The Kansas Historical Society, Kansas Anthropological Association, Ellis County Historical Society, and Fort Hays State University Department of History and Department of Geosciences are teaming up to sponsor the 2013 Kansas Archeology Training Program field school, June 1-16, 2013.
The site of Billy Dixon’s trading post (14EL311) south of Hays in Ellis County has been selected for investigation. Components will include a block excavation of dugouts and other features, survey of a segment of the Smoky Hill Trail, an artifact processing lab, classes, and associated programs.
William “Billy” Dixon was born in Ohio County, West Virginia on September 25, 1850. He was orphaned at age 12 and set out on his own at 14. He was an oxen driver and mule skinner, a skilled marksman and scout. In 1869 he joined a hunting and trapping venture on the Saline River northwest of Fort Hays. Dixon scouted the Texas Panhandle for the Army, hunted buffalo for the train companies, defended the Adobe Walls settlement against Indian attack with his legendary buffalo rifle, and was one of eight civilians in the history of the U.S. to receive the Medal of Honor. He married Olive King in 1894, and they had seven children. In later life his occupations included justice of the peace, postmaster, and sheriff. Dixon died from pneumonia at his Cimarron County, Oklahoma, homestead on March 9, 1913, at age 62. On his deathbed he told his complete life story to his wife Olive, and in 1927 she published Life of “Billy” Dixon, Plainsman, Scout and Pioneer. In this book a brief reference was made to the trading post site (sometimes known as Whiskey Ranch) that will be investigated during the 2013 KATP field school.

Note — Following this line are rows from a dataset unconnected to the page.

Calculated properties

RPBE predicts that MgZn2Se3 (Imm2) (+4.5% uniaxial strain along [001]) has an electron effective mass m* of 0.13 m_0.
LDA predicts that InS (C2/m) has a lowest optical-branch frequency at the BZ center (negative for an imaginary mode) of 53.03 1/cm.
SevenNet-0 (machine-learned potential) predicts that orthorhombic ordered Mg₀.₄Zn₀.₆O (Imm2) (+1.5% biaxial strain in the (010) plane) has an atomic volume of 12.6 Å³ per atom.
GGA-PBEsol predicts that rhombohedral Ca₃AsPO₈ (R3m) has an E_f of -2.65 eV/atom.
r²SCAN gives trigonal TiSiC₂ (P3m1) (+1% uniaxial strain along [0001]) a lowest optical-branch frequency at the BZ center (negative for an imaginary mode) of 203.4 1/cm.
r²SCAN gives trigonal ordered AlP₀.₅As₀.₅ (P3m1) a unit-cell parameter a of 3.935 Å, a unit-cell parameter c of 19.42 Å, a mass per unit volume of 3.059 g cm⁻³, a mean nearest-neighbour (NN) spacing of 2.401 Å, a shortest center-to-vertex distance in the P coordination polyhedron of 2.381 Å and a distance from phosphorus to the furthest atom in its first coordination sphere of 2.398 Å.
GGA-PBE gives rhombohedral CaAg₄PSb (R3m) an atomic volume of 21.1 Å³ per atom.
PET-OMat-S (machine-learned potential) gives trigonal ordered YGa₁.₅Al₀.₅N₃ (P3m1) a lowest optical-branch frequency at the BZ center (negative for an imaginary mode) of -152.5 1/cm.
GGA-PBE gives monoclinic ordered Sn₀.₅Ge₀.₅Si₂As₄ (Pm) an E_f of 0.17 eV/atom.
PBE0 gives Be3MgO4 (I-42m) (-1.5% biaxial strain in the (100) plane) a theoretical band-gap energy of 8.55 eV.
rev-vdW-DF2 gives tetragonal Ba₂CaReS₆ (I4/m) (-3% uniaxial strain along [001], other dimensions held) a N(E) within ~0.2 eV of EF of 0.472 states/eV per atom.
r²SCAN predicts that trigonal NaFe₂O₃ (P3̄m1) (+1.5% uniaxial strain along [1-100]) (remark: not the ground state; doubtful) has a N(E) within ~0.2 eV of EF of 0.331 states/eV per atom and a spin polarization near EF of -100 %.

We moved south of Hays City about ten miles and came to a boiling spring that flowed from an opening in solid rock. Here we decided to make our permanent camp for the winter, so we built a picket house and a big dugout, expecting to dry a lot of buffalo meat for market, but finally abandoned this scheme. Our camp was on a main-traveled road leading to Hays City. Freighters and hunters urged me to establish a road ranch or store, where such supplies as were used in that country could be purchased in reasonable quantities. Having some spare money, I stocked up with tobacco, whiskey and a general line of groceries, and employed a man named Billy Reynolds to run the place for me, while I devoted my time to killing buffaloes. Many a jolly company gathered at the road ranch at the boiling spring. The sale of whiskey was a common practice in those days, as whiskey was freely used by frontiersmen, and its sale was expected as a matter of course. Other conditions were too hard and too pressing for the question of the morals of the traffic to be raised as it was in later years, when the country became more thickly settled, and an entirely new order of things was established.
I was well acquainted with Reynolds and liked him, having formed his acquaintance on the Custer expedition to Camp Supply in 1868, when he was a mule-driver. He was a friendly, whole-souled kind of fellow, and knew just how to treat men to get their trade. I made good money out of this venture until 1871, when the income abruptly and permanently ceased—during my absence Reynolds sold the whole outfit and skipped the country, without even telling me good-bye. I had been absent two weeks when I returned one day to find only the empty building. I never again heard of Billy Reynolds. I doubt that his robbing me was ever to his final advantage. Money obtained in that way never brought good luck, even in the Plains country, where men were judged by rougher standards than prevailed farther east.